SQL commands for table and column character set configuration

4. Client Connection Configuration

Even if your server, database, and tables are perfectly configured, data can still be corrupted if your client application doesn't communicate using the correct character set. This is often the source of 'mojibake'. You need to tell MySQL what character set your client is using.

-- Execute this immediately after connecting to the database
SET NAMES 'utf8mb4';

SQL command to set client connection character set

Most programming languages and ORMs provide a way to set the character set when establishing a connection. Here are examples for common languages:

PHP (PDO)

$dsn = 'mysql:host=localhost;dbname=my_database;charset=utf8mb4'; $pdo = new PDO($dsn, 'username', 'password');

Python (mysql-connector-python)

import mysql.connector

cnx = mysql.connector.connect( host='localhost', database='my_database', user='username', password='password', charset='utf8mb4' )

Java (JDBC)

String url = "jdbc:mysql://localhost:3306/my_database?useUnicode=true&characterEncoding=UTF-8&connectionCollation=utf8mb4_unicode_ci"; Connection conn = DriverManager.getConnection(url, "username", "password");

Node.js (mysql2)

const mysql = require('mysql2');

const connection = mysql.createConnection({ host: 'localhost', user: 'username', password: 'password', database: 'my_database', charset: 'utf8mb4' });

Verifying UTF-8 Configuration

After making changes, it's essential to verify that everything is correctly configured. You can use SQL queries to inspect the character sets and collations at various levels.

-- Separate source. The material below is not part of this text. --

0.6121, 0.2613], ["H", 0.0975, 0.8227, 0.9051], ["H", 0.4026, 0.0647, 0.8141], ["H", 0.2981, 0.4091, 0.9066], ["H", 0.1976, 0.9724, 0.8272]]}, "structure_after_r2scan": {"lattice_angstrom": [[12.271, 0.0, 0.0], [-6.135, 10.627, 0.0], [0.0, 0.0, 25.348]], "sites_fractional": [["Mo", 0.1488, 0.6175, 0.0639], ["Te", 0.8124, 0.2836, 0.9929], ["Te", 0.8098, 0.2801, 0.1361], ["Mo", 0.3106, 0.9467, 0.0633], ["Te", 0.9768, 0.6141, 0.9948], ["Te", 0.9821, 0.6153, 0.1347], ["Mo", 0.1461, 0.1177, 0.0646], ["Te", 0.8136, 0.7836, 0.9933], ["Te", 0.8128, 0.7855, 0.136], ["Mo", 0.3122, 0.4484, 0.0638], ["Te", 0.9789, 0.1174, 0.9938], ["Te", 0.9791, 0.1175, 0.1358], ["Mo", 0.4778, 0.7842, 0.0637], ["Te", 0.1447, 0.449, 0.9934], ["Te", 0.1468, 0.45, 0.1351], ["Mo", 0.4789, 0.2832, 0.0635], ["Te", 0.1433, 0.9495, 0.9943], ["Te", 0.1471, 0.9506, 0.1357], ["Mo", 0.6482, 0.6183, 0.0648], ["Te", 0.3121, 0.2821, 0.9927], ["Te", 0.3136, 0.2834, 0.135], ["Mo", 0.8128, 0.9498, 0.0645], ["Te", 0.481, 0.6174, 0.9937], ["Te", 0.4782, 0.6171, 0.1342], ["Mo", 0.6466, 0.116, 0.0634], ["Te", 0.312, 0.7823, 0.9916], ["Te", 0.3128, 0.7842, 0.1357], ["Mo", 0.8112, 0.447, 0.0653], ["Te", 0.4787, 0.1155, 0.9926], ["Te", 0.4772, 0.1133, 0.1328], ["Mo", 0.9779, 0.7828, 0.0653], ["Te", 0.6472, 0.451, 0.9933], ["Te", 0.645, 0.4495, 0.1349], ["Mo", 0.9777, 0.2834, 0.0647], ["Te", 0.6466, 0.9493, 0.9928], ["Te", 0.6451, 0.9497, 0.1351], ["Al", 0.3271, 0.4701, 0.5587], ["O", 0.0666, 0.5628, 0.2969], ["Hf", 0.4968, 0.6739, 0.7556], ["O", 0.1877, 0.6189, 0.4244], ["O", 0.8483, 0.092, 0.5768], ["O", 0.0794, 0.868, 0.7878], ["O", 0.0684, 0.799, 0.2753], ["O", 0.2763, 0.0703, 0.8347], ["Al", 0.1957, 0.246, 0.4713], ["O", 0.5216, 0.6454, 0.4702], ["Al", 0.5201, 0.8007, 0.3415], ["O", 0.3201, 0.3388, 0.524], ["Al", 0.7399, 0.6909, 0.7803], ["O", 0.9931, 0.3491, 0.5607], ["Al", 0.1799, 0.4579, 0.7221], ["O", 0.5567, 0.3181, 0.7387], ["O", 0.92, 0.9768, 0.3621], ["O", 0.7162, 0.171, 0.3824], ["O", 0.2341, 0.0403, 0.3348], ["Al", 0.573, 0.6184, 0.6342], ["O", 0.4124, 0.0217, 0.4288], ["O", 0.0492, 0.5723, 0.5183], ["Al", 0.735, 0.1048, 0.3188], ["Al", 0.4157, 0.9383, 0.6539], ["O", 0.9022, 0.2177, 0.3122], ["Al", 0.8851, 0.5556, 0.3914], ["Hf", 0.6379, 0.8502, 0.461], ["O", 0.3691, 0.0396, 0.6272], ["O", 0.3233, 0.7787, 0.6297], ["Al", 0.596, 0.6017, 0.5174], ["O", 0.77, 0.9869, 0.2984], ["O", 0.3676, 0.2571, 0.6545], ["O", 0.0249, 0.3736, 0.7512], ["Al", 0.2259, 0.9035, 0.2995], ["O", 0.355, 0.9842, 0.2578], ["O", 0.1384, 0.2361, 0.8047], ["Al", 0.1706, 0.7105, 0.6651], ["O", 0.2157, 0.8466, 0.4829], ["Al", 0.6602, 0.4194, 0.4612], ["O", 0.5695, 0.0298, 0.6282], ["O", 0.66, 0.1581, 0.2755], ["O", 0.6356, 0.022, 0.7394], ["O", 0.8194, 0.9592, 0.462], ["Al", 0.811, 0.9382, 0.7134], ["O", 0.8184, 0.7184, 0.8391], ["O", 0.1756, 0.0072, 0.5523], ["O", 0.0711, 0.1749, 0.4232], ["O", 0.3109, 0.4704, 0.8728], ["O", 0.6121, 0.354, 0.8346], ["O", 0.1072, 0.1997, 0.3141], ["Al", 0.9497, 0.0818, 0.3011], ["O", 0.2517, 0.5331, 0.52], ["Al", 0.6199, 0.0287, 0.5241], ["Al", 0.0598, 0.0465, 0.5697], ["O", 0.2517, 0.7996, 0.3385], ["O", 0.417, 0.7857, 0.4697], ["O", 0.3003, 0.2659, 0.3695], ["Al", 0.7702, 0.1575, 0.7314], ["Al", 0.5514, 0.0581, 0.3918], ["Hf", 0.2172, 0.6291, 0.3423], ["O", 0.2518, 0.1247, 0.4621], ["Al", 0.5357, 0.4053, 0.7933], ["Hf", 0.3374, 0.5958, 0.4465], ["O", 0.0737, 0.7696, 0.6889], ["Al", 0.9703, 0.3892, 0.3175], ["O", 0.4356, 0.2042, 0.5578], ["O", 0.476, 0.6649, 0.6739], ["O", 0.468, 0.7964, 0.7866], ["O", 0.2157, 0.6049, 0.6974], ["Al", 0.6152, 0.2515, 0.7892], ["Al", 0.2982, 0.1201, 0.6003], ["O", 0.9138, 0.9136, 0.5761], ["O", 0.5042, 0.2969, 0.4451], ["O", 0.5748, 0.5666, 0.7858], ["O", 0.5523, 0.2595, 0.2386], ["O", 0.8766, 0.2406, 0.48], ["O", 0.3684, 0.3187, 0.7973], ["O", 0.4885, 0.5677, 0.5728], ["Hf", 0.3673, 0.1543, 0.3939], ["Al", 0.8322, 0.3258, 0.5306], ["O", 0.6119, 0.0039, 0.4552], ["O", 0.8648, 0.4145, 0.2697], ["Al", 0.2386, 0.16, 0.7951], ["Al", 0.3854, 0.9106, 0.4793], ["O", 0.8563, 0.6494, 0.2377], ["O", 0.3703, 0.9041, 0.7185], ["O", 0.7093, 0.7443, 0.6072], ["O", 0.6978, 0.1795, 0.5588], ["Al", 0.7039, 0.3224, 0.2712], ["O", 0.6947, 0.7952, 0.748], ["Al", 0.82, 0.2867, 0.4248], ["O", 0.6131, 0.2817, 0.6356], ["Al", 0.7386, 0.5913, 0.2905], ["Al", 0.2363, 0.1788, 0.3077], ["Al", 0.5114, 0.3693, 0.2652], ["Al", 0.1176, 0.6812, 0.4659], ["Al", 0.4439, 0.306, 0.5094], ["O", 0.5803, 0.5391, 0.259], ["O", 0.7542, 0.3501, 0.4733], ["O", 0.5028, 0.0844, 0.802], ["O", 0.654, 0.4218, 0.3054], ["O", 0.2956, 0.6051, 0.2678], ["O", 0.8833, 0.1055, 0.7421], ["Al", 0.9523, 0.2024, 0.5308], ["Al", 0.736, 0.094, 0.6239], ["O", 0.9745, 0.9768, 0.2589], ["Al", 0.8919, 0.7223, 0.4687], ["Al", 0.7687, 0.9138, 0.589], ["O", 0.7696, 0.2795, 0.7697], ["Al", 0.0692, 0.9124, 0.7251], ["O", 0.9024, 0.4196, 0.3834], ["O", 0.3529, 0.278, 0.2663], ["Hf", 0.9708, 0.7096, 0.8241], ["O", 0.2509, 0.4987, 0.6135], ["Al", 0.3345, 0.6449, 0.6467], ["O", 0.5903, 0.4554, 0.5154], ["O", 0.7485, 0.9636, 0.6542], ["O", 0.7564, 0.7152, 0.509], ["O", 0.6461, 0.8122, 0.3818], ["O", 0.185, 0.0909, 0.7314], ["Al", 0.7798, 0.358, 0.643], ["O", 0.0771, 0.7508, 0.8868], ["O", 0.5326, 0.7514, 0.2774], ["Al", 0.9101, 0.4295, 0.7563], ["Al", 0.1636, 0.9614, 0.4859], ["O", 0.8369, 0.4319, 0.5801], ["O", 0.5545, 0.9568, 0.3439], ["O", 0.3119, 0.5044, 0.7643], ["Al", 0.4867, 0.9434, 0.7653], ["Al", 0.8455, 0.7455, 0.5746], ["Al", 0.1202, 0.5087, 0.5631], ["Al", 0.4938, 0.111, 0.2756], ["O", 0.0834, 0.6031, 0.6131], ["Al", 0.9352, 0.8202, 0.2633], ["Al", 0.7723, 0.8678, 0.3364], ["O", 0.5815, 0.5009, 0.6654], ["O", 0.3925, 0.6634, 0.3694], ["Al", 0.9585, 0.5984, 0.5725], ["O", 0.9666, 0.5567, 0.7955], ["Al", 0.0348, 0.2291, 0.7541], ["O", 0.9957, 0.681, 0.4307], ["O", 0.0729, 0.1657, 0.5248], ["O", 0.4688, 0.0056, 0.5348], ["Al", 0.5231, 0.1338, 0.5893], ["O", 0.6464, 0.9016, 0.5433], ["Al", 0.162, 0.3043, 0.3733], ["Al", 0.9624, 0.6124, 0.2741], ["Al", 0.5293, 0.3421, 0.6719], ["O", 0.152, 0.1209, 0.6244], ["O", 0.8003, 0.2278, 0.6661], ["Al", 0.96, 0.0099, 0.4278], ["O", 0.4967, 0.1494, 0.3459], ["Al", 0.218, 0.2058, 0.6812], ["O", 0.9408, 0.9214, 0.7039], ["O", 0.949, 0.7134, 0.5323], ["O", 0.8725, 0.6064, 0.3311], ["O", 0.8369, 0.6614, 0.7411], ["O", 0.0074, 0.9016, 0.4585], ["Al", 0.2806, 0.3919, 0.8155], ["O", 0.8744, 0.6497, 0.6207], ["O", 0.1541, 0.3007, 0.7025], ["O", 0.7672, 0.5629, 0.4325], ["O", 0.7876, 0.7535, 0.3039], ["O", 0.2494, 0.3975, 0.4347], ["Al", 0.9047, 0.6388, 0.6872], ["O", 0.8722, 0.4744, 0.6925], ["O", 0.1207, 0.4179, 0.3488], ["H", 0.5762, 0.8142, 0.2506], ["H", 0.3873, 0.6495, 0.261], ["H", 0.2478, 0.5607, 0.2368], ["H", 0.5504, 0.5972, 0.2517], ["H", 0.1188, 0.8286, 0.9063], ["H", 0.4254, 0.0773, 0.8182], ["H", 0.3094, 0.4361, 0.907], ["H", 0.2143, 0.9816, 0.8286]]}, "definitions": "The barrier for holes is the channel's valence edge less the insulator's, and that for electrons is the insulator's conduction edge less the channel's. By our own rule, the glass's valence edge passes over one filled level for every 20 anions, which in oxides usually puts it 0.2 to 0.7 eV under the highest, and with nitrogen can put it further. Its conduction edge passes over up to as many empty levels that are spread over fewer than ten atoms.", "run_times": ["r²SCAN and HSE06 on the channel in our DFT code, 2 runs (3 to 12 atoms): 17 to 235 s each on 16 vCPUs (AMD EPYC, Intel Xeon).", "melt, quench and vibrations of the glass with PET-MAD, 6 runs (120 atoms): 1,011 to 3,952 s each on 4 vCPUs (AMD EPYC, Intel Xeon).", "r²SCAN relaxation of the glass in our DFT code, 6 runs (120 atoms): 106 to 282 s each on 16 vCPUs (AMD EPYC, Intel Xeon).", "levels of the glass in our DFT code, once with HSE06 and twice with dielectric-dependent PBE0, 6 runs (120 atoms): 231 to 403 s each on 16 vCPUs (AMD EPYC, Intel Xeon).", "melt and quench of the film with PET-MAD, 16 runs (175 atoms): 2,437 to 3,177 s each on 4 vCPUs (AMD EPYC).", "relaxation of the sheet on the film with PET-MAD and D3, 16 runs (211 atoms): 517 to 1,259 s each on 4 vCPUs (AMD EPYC).", "r²SCAN+rVV10 relaxation of the stack in our DFT code, 16 runs (211 atoms): 103 to 193 s each on 16 vCPUs (AMD EPYC, Intel Xeon)."]}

-- Check server character set variables
SHOW VARIABLES LIKE 'character_set%';
SHOW VARIABLES LIKE 'collation%';

-- Check database character set and collation
SELECT default_character_set_name, default_collation_name
FROM information_schema.SCHEMATA WHERE schema_name = 'my_database';

-- Check table character set and collation
SELECT TABLE_SCHEMA, TABLE_NAME, TABLE_COLLATION
FROM information_schema.TABLES WHERE TABLE_SCHEMA = 'my_database';

-- Check column character set and collation
SELECT COLUMN_NAME, CHARACTER_SET_NAME, COLLATION_NAME
FROM information_schema.COLUMNS
WHERE TABLE_SCHEMA = 'my_database' AND TABLE_NAME = 'users' AND DATA_TYPE IN ('char', 'varchar', 'text');

-- Check current connection character set
SHOW VARIABLES LIKE 'character_set_connection';
SHOW VARIABLES LIKE 'collation_connection';
SHOW VARIABLES LIKE 'character_set_results';
SHOW VARIABLES LIKE 'character_set_client';

SQL queries to verify UTF-8 configuration

By following these steps, you can ensure that your MySQL environment is fully equipped to handle UTF-8 characters, including emojis and a wide range of international text, preventing common encoding pitfalls and maintaining data integrity.